Many park owners become particularly attached to their park and are keen to see it pass to the next generation. However, the application of these rules depend upon whether the park is deemed to be trading. This can be a problem for many parks. If the park fails this test, then on a gift or disposal, the tax rate increases to 28% for capital gains tax and to 40% for inheritance tax, a substantial increase.
So, why is a park not a trading business? The answer depends upon park activities. The park industry is incredibly varied. At one end of the spectrum is a holiday centre with multiple activities, clubs, restaurants, etc. At the other end are caravan sites with pitches limited to basic utility connections. The renting of land is not a trade so to claim any of the reliefs it is necessary to demonstrate that the business is not mainly renting land. Naturally, this is not straightforward.
A review of your accounts and income sources may quite quickly identify whether you are trading. If you are close to the borderline then it may be possible to report the accounts differently to highlight activities or perhaps change the park activity just a little.
Of course, commercial reality needs to be applied. It is fine to build a shop and club house to meet the trading test, but the park needs to be active enough to support this. Many parks realise this is highly inappropriate as it would make a loss. It may also destroy the ambience of the park that the owners have worked so hard to create.
Consequently, it is very important that the “tax tail does not wag the dog”. However, a park owner should recognise that they are running a business which may have significant tax implications for them or the next generation.

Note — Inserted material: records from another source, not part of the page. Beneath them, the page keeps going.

DFT results

SnSi₅N₈ (Pm), [010]–[001] shear strain: +2.25% / GW (G₀W₀@r2SCAN) / calculated band gap 5.1 eV
sodium hydroselenide (P4/nmm), lattice fixed to that of NaHS / HSE06+D3 (remark: doubtful: two programs disagree under rev-vdW-DF2) / calculated band gap 3.4 eV
trimanganese silicide (P6₃/mmc), UUD spin structure / DFT-HSE06 / calculated band gap 0.0 eV [lab value: Mn3Si (Fm-3m): band gap 0 eV (metallic, no gap)]
VZnCd₂In₃ (C2/m) / DFT-HSE06 / calculated band gap 0.0 eV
Computed values

Q: What does DFT-r2SCAN give for CdCo3S4 (space group P-43m, #215)?
A: The net magnetic moment is 0.00 μB per atom.

Q: What does DFT-r2SCAN give for the (210) face of IrSiTa2 (space group P4_2/n, #86)?
A: The surface energy is 2.52 J/m².

Task: estimate the DFT-r2SCAN result for BSc3Sn4 (space group P1, #1).
Answer: density 6.13 g/cm³, energy above competing phases 86 meV/atom, cohesive energy 4.44 eV/atom and states at Fermi level 0.46 per eV per atom

Q: What does r2SCAN+rVV10 give for O7Ru2Si (space group I-4m2, #119)?
A: The volume is 11.2 Å³ per atom.

Task: estimate the DFT-r2SCAN result for Fe3PtN (space group Pm-3m).
Answer: energy given off on taking up solid S 0.98 eV per S atom and mass that the first step takes up as S 8.5 %

Q: What does DFT-r2SCAN give for NScZr (space group P3m1, #156)?
A: The density is 5.12 g/cm³, the energy above competing phases is 101 meV/atom, the cohesive energy is 6.20 eV/atom and the states at Fermi level is 0.53 per eV per atom.

Q: What does r2SCAN+rVV10 give for BCr2InS6 (space group C2/m, #12)?
A: The calculated least direct gap is 1.34 eV.

Task: estimate the DFT-r2SCAN result for IrMn2 (space group Cmcm, #63).
Answer: density 12.10 g/cm³, energy above competing phases -9 meV/atom, cohesive energy 4.94 eV/atom and states at Fermi level 0.45 per eV per atom

Q: What does r2SCAN+rVV10 give for Mg2CON2 (space group C2/c)?
A: The net magnetic moment is 0.00 μB per atom.

Task: estimate the DFT-r2SCAN result for the (10-11) face of Ba2Si7Sr3 (space group P-62m, #189).
Answer: surface energy 0.67 J/m²

Task: estimate the DFT-r2SCAN result for Cr2Mn6Nb3Zr (space group Cm, #8).
Answer: net magnetic moment 0.00 μB per atom

Q: What does r2SCAN+rVV10 give for AlIO (space group Pca2_1, #29)?
A: The volume is 22.6 Å³ per atom.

Simulation summary

Q: What does RPBE at r²SCAN's lattice give for a nitrogen substitutional in Si (q = 0, C3v)?
A: The average N–Si bond length (3 bonds of the defect N, 64-site supercell, single k-point) is 1.874 angstrom.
Computed values

crystal & symmetry & case & functional & theoretical band gap [eV] \\
\hline
Ta$_{2}$Nb$_{2}$CN & Imm2, orthorhombic & on the lattice of Ta2Mo2CN & HSE06 & 0.0 \\
HfRuSi & Pnma, orthorhombic & - & BEEF-vdW & 0.0 \\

DFT results

Compound  Space group  System  Method  Remark  Formation energy from the elements [eV atom⁻¹]  experimental value
YInAl$_{2}$N$_{4}$  P2/m  -  RPBE  doubtful: it includes the strain energy of another functional's geometry  -0.60  -
Mn$_{2}$Ta$_{2}$O$_{7}$  Fd$\bar{3}$m  in the ferromagnetic phase  PBEsol  -  -2.36  -
Ta2Si6CGe7  P3m1  -  PBEsol  -  0.48  -
MgHgTe10  C2/m  -  PBE+D3  doubtful: it includes the strain energy of another functional's geometry  -0.03  -
MoSeTe  P3m1  -  PBE+D3(BJ)  -  -0.45  -
Ga3P2As  I-4m2  -  PBE  -  -0.38  -
Zn$_{3}$Hg$_{3}$S$_{3}$TeSe$_{2}$  P31m  -  PET-OMAD-S (machine-learned potential)  -  -0.41  -
CoAgAl  F-43m  -  SevenNet-l3i5 (machine-learned potential)  not the ground state  0.44  -
arsenic monosulfide (AsS)  Fm$\bar{3}$m  -  MACE-MPA-0 (machine-learned potential)  -  0.22  AsS (β, realgar): formation enthalpy -31 kJ/mol, or -0.161 eV/atom (298.15 K)
IrMnS$_{4}$  P2$_{1}$/c  -  LDA  -  -0.88  -
TaMoS$_{4}$  R3m  -  optB88-vdW  -  -1.30  -
In$_{2}$GaAs$_{3}$  Imm2  -  LDA  doubtful: it includes the strain energy of another functional's geometry  -0.21  -
In$_{4}$S  P$\bar{4}$2$_{1}$c  -  PBEsol  -  -0.07  -
TaNBr  Cmmm  -  PBE  -  -0.57  -
NbVSi2  Pmmm  -  PBE  -  -0.30  -
NaCl-type copper(I) iodide  -  -  r2SCAN+D3(BJ)  -  -0.15  CuI (F-43m): formation enthalpy -67.8 kJ/mol, or -0.351 eV/atom (298.15 K)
DFT results

CdZnNF (P3m1), at 5 GPa
functional: PBEsol
density of states within about 0.2 eV of the Fermi level: 0.124 states/eV per atom

Hf3Se5Te, sheet, -1.6% uniaxial strain along a shortest lattice vector
functional: PBE
ionization energy: 5.19 eV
Simulation summary

Ca1 Np1 P2 in R-3m by DFT (r2SCAN) => average interband contribution to Im(ε) in the 800–2500 nm range 4.4
Ac2Fe2Ge2C in C2/m by DFT (r2SCAN) => average QTAIM atomic volume of Ac 25.4 Å^3, average QTAIM atomic volume of Fe 14.3 Å^3, average QTAIM atomic volume of Ge 25.8 Å^3, average QTAIM atomic volume of C 14.8 Å^3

Simulation summary

HSE06 on r2SCAN geometries run on low-density a-InGaZnO4 model with ρ = 4.75 g·cm⁻³, In atom (neighbours O at 2.12, 2.13, 2.18 and 2.32 Å; nearest metal Ga at 2.97 Å; 1.69 Å from the defect) with the most spin in its sphere at an O vacancy holding one H (charge 0; as H on metal; the missing O was bonded to 1 In, 1 Ga and 1 Zn; nearest metals In at 1.7 Å, Zn at 2.2 Å, Zn at 3.2 Å, In at 3.4 Å and Ga at 3.4 Å) (remark: not checked against measurements; a learned potential made the glass; this method's Ga and In couplings were 30 to 70% too small in two measured radicals; the isotropic part lacks core polarization; this form is never the stable one in HSE06) finished: isotropic ¹¹⁵In hyperfine coupling = 5818 MHz, principal ¹¹⁵In hyperfine value (smallest in size) = 5716 MHz, principal ¹¹⁵In hyperfine value (middle in size) = 5719 MHz, principal ¹¹⁵In hyperfine value (largest in size) = 6020 MHz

CrVO4-type VPO4 (Cmcm), temperature: 600; Boltzmann equation in the hybrid HSE06; mean relative phonon linewidth at 600 K (BTE, HSE06): 2.06 %; coherence fraction κC/κL at 600 K (HSE06, BTE): 4.49 %
ThBa6O8 (Fm-3m); Boltzmann equation in the hybrid HSE06; mean relative phonon linewidth at 600 K (BTE, HSE06): 21.33 %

How can they respond? There are no easy answers and for some it may be inappropriate to do anything other than suffer the tax consequences. At least in this situation the business owner can be prepared and understand the consequences of their action. For others, who are perhaps close to the trading line, but struggling to reach it, by taking appropriate action and adjusting the nature of the park activity it may be possible to change dramatically the tax consequences of their action. In extreme cases, this can mean the difference between passing the asset onto the next generation for them to continue the business and a forced sale to meet the tax liabilities.
As ever, planning is vital and, in certain cases, with appropriate planning the solution can transform the outcome.